*** Passage shown ***
Sixteenth Sunday in Ordinary Time
 
First Reading: Wisdom 12:13, 16-19
 
Responsorial Psalm: Psalm 86:5-6, 9-10, 15-16
 
Second Reading: St. Paul’s Letter to the Romans 8:26-27
 
Gospel: According to St. Matthew 13:24-43
 
“I am not a role model.  I’m not paid to be a role model.  I’m paid to wreak havoc on the basketball court.  Parents should be role models.  Just because I dunk a basketball doesn’t mean I should raise your kids.”  Five simple statements taken from a highly charged Nike commercial that aired in 1993.  The words came from the mouth of Charles Barkley, a man who has been no stranger to controversial statements and non-role model activity.
 
In one sense, he makes five incontrovertible statements.  He was/is not a role model.  He was/is not paid to be a role model.  He was paid to wreak havoc on the basketball court.  Parents should be role models.  The ability to dunk a basketball does not require someone to raise other people’s children.  It would be hard to find anyone who could ever find fault with these statements.
 
But taken in the light of this weekend’s Gospel and the main parable that Jesus explains to His Disciples it seems that Charles and all of us are not let off the hook so easily.  In describing the meaning of the Parable of the Weeds among the Wheat, Jesus points out that the weeds are “the children of the evil one.”  He then describes the consequences for “all those who cause others to sin”: His angels will “throw them into the fiery furnace.”
*** End of Passage shown ***
* [What is expected]
According to the homily on the Sixteenth Sunday in Ordinary Time, in what year did the Nike commercial with Charles Barkley's statements air?
*** Data excerpt ***
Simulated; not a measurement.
{"formula": "K2CdCr2O8·2H2O", "space_group": "P-1", "property": "band gap", "method": {"name": "HSE06, without phonons or spin–orbit coupling, but for the values that name the coupling", "program": "dft", "known_error": "We have no test on chromates, and in our tests on 35 oxides of other early transition metals with wide gaps, HSE06 lay 1.0 eV above the measured edge of absorption on average."}, "notes": ["The chromate ion also absorbs light below this gap, by an excitation within the ion, so the gap is no edge of absorption.", "Coordinates of k are in the reciprocal axes of the conventional cell."], "structure": {"cell": {"a": 5.906, "b": 6.417, "c": 7.573, "alpha": 109.42, "beta": 96.54, "gamma": 109.66}, "sites": [["K", "2i", 0.3532, 0.7043, 0.241], ["Cd", "1a", 0, 0, 0], ["Cr", "2i", 0.3234, 0.6531, 0.7595], ["O", "2i", 0.0681, 0.9727, 0.2895], ["O", "2i", 0.1101, 0.6805, 0.8799], ["O", "2i", 0.2395, 0.366, 0.6202], ["O", "2i", 0.355, 0.8118, 0.6314], ["O", "2i", 0.4103, 0.26, 0.0829], ["H", "2i", 0.0621, 0.1474, 0.6832], ["H", "2i", 0.1254, 0.1276, 0.4016]], "relaxed_in": "r²SCAN", "starting_structure": "a calculated one from the Open Quantum Materials Database"}, "values": {"band_gap_eV": 4.14, "gap_type": "indirect", "valence_top_at": "zone-boundary point k = (0, 0.5, −0.5)", "conduction_bottom_at": "zone-boundary point k = (0.5, −0.5, 0)", "least_direct_gap_eV": 4.3, "least_direct_gap_at": "zone-boundary point k = (0, 0.5, −0.5)", "band_gap_with_spin_orbit_eV": 4.13}, "ground_state": {"method": "r²SCAN", "program": "dft", "energy_above_hull_meV_per_atom": 0, "band_gap_eV": 3.01, "magnetic_order": "none"}, "notes_on_the_results": {"notes": ["The gap with spin–orbit coupling is HSE06's, less the 0.01 eV that the coupling takes from the gap in r²SCAN on this structure."]}, "run_times": {"this_property": ["HSE06 single point with band energies (19 atoms, 24 k-points, bands at 5 k-points): 24 s on 16 vCPUs (AMD EPYC).", "r²SCAN+SOC single point with band energies (19 atoms, 48 k-points, with a search for the band edges over many further k-points): 14 s on 16 vCPUs (AMD EPYC).", "Together these used 10 vCPU-minutes.", "Of these, the runs added for a study of the band edges with spin–orbit coupling (methods run: r²SCAN+SOC) used 3.7 vCPU-minutes.", "A calculation may also rest on runs that weren't added for it."]}}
*** End of Data excerpt ***
* [Solution]
1993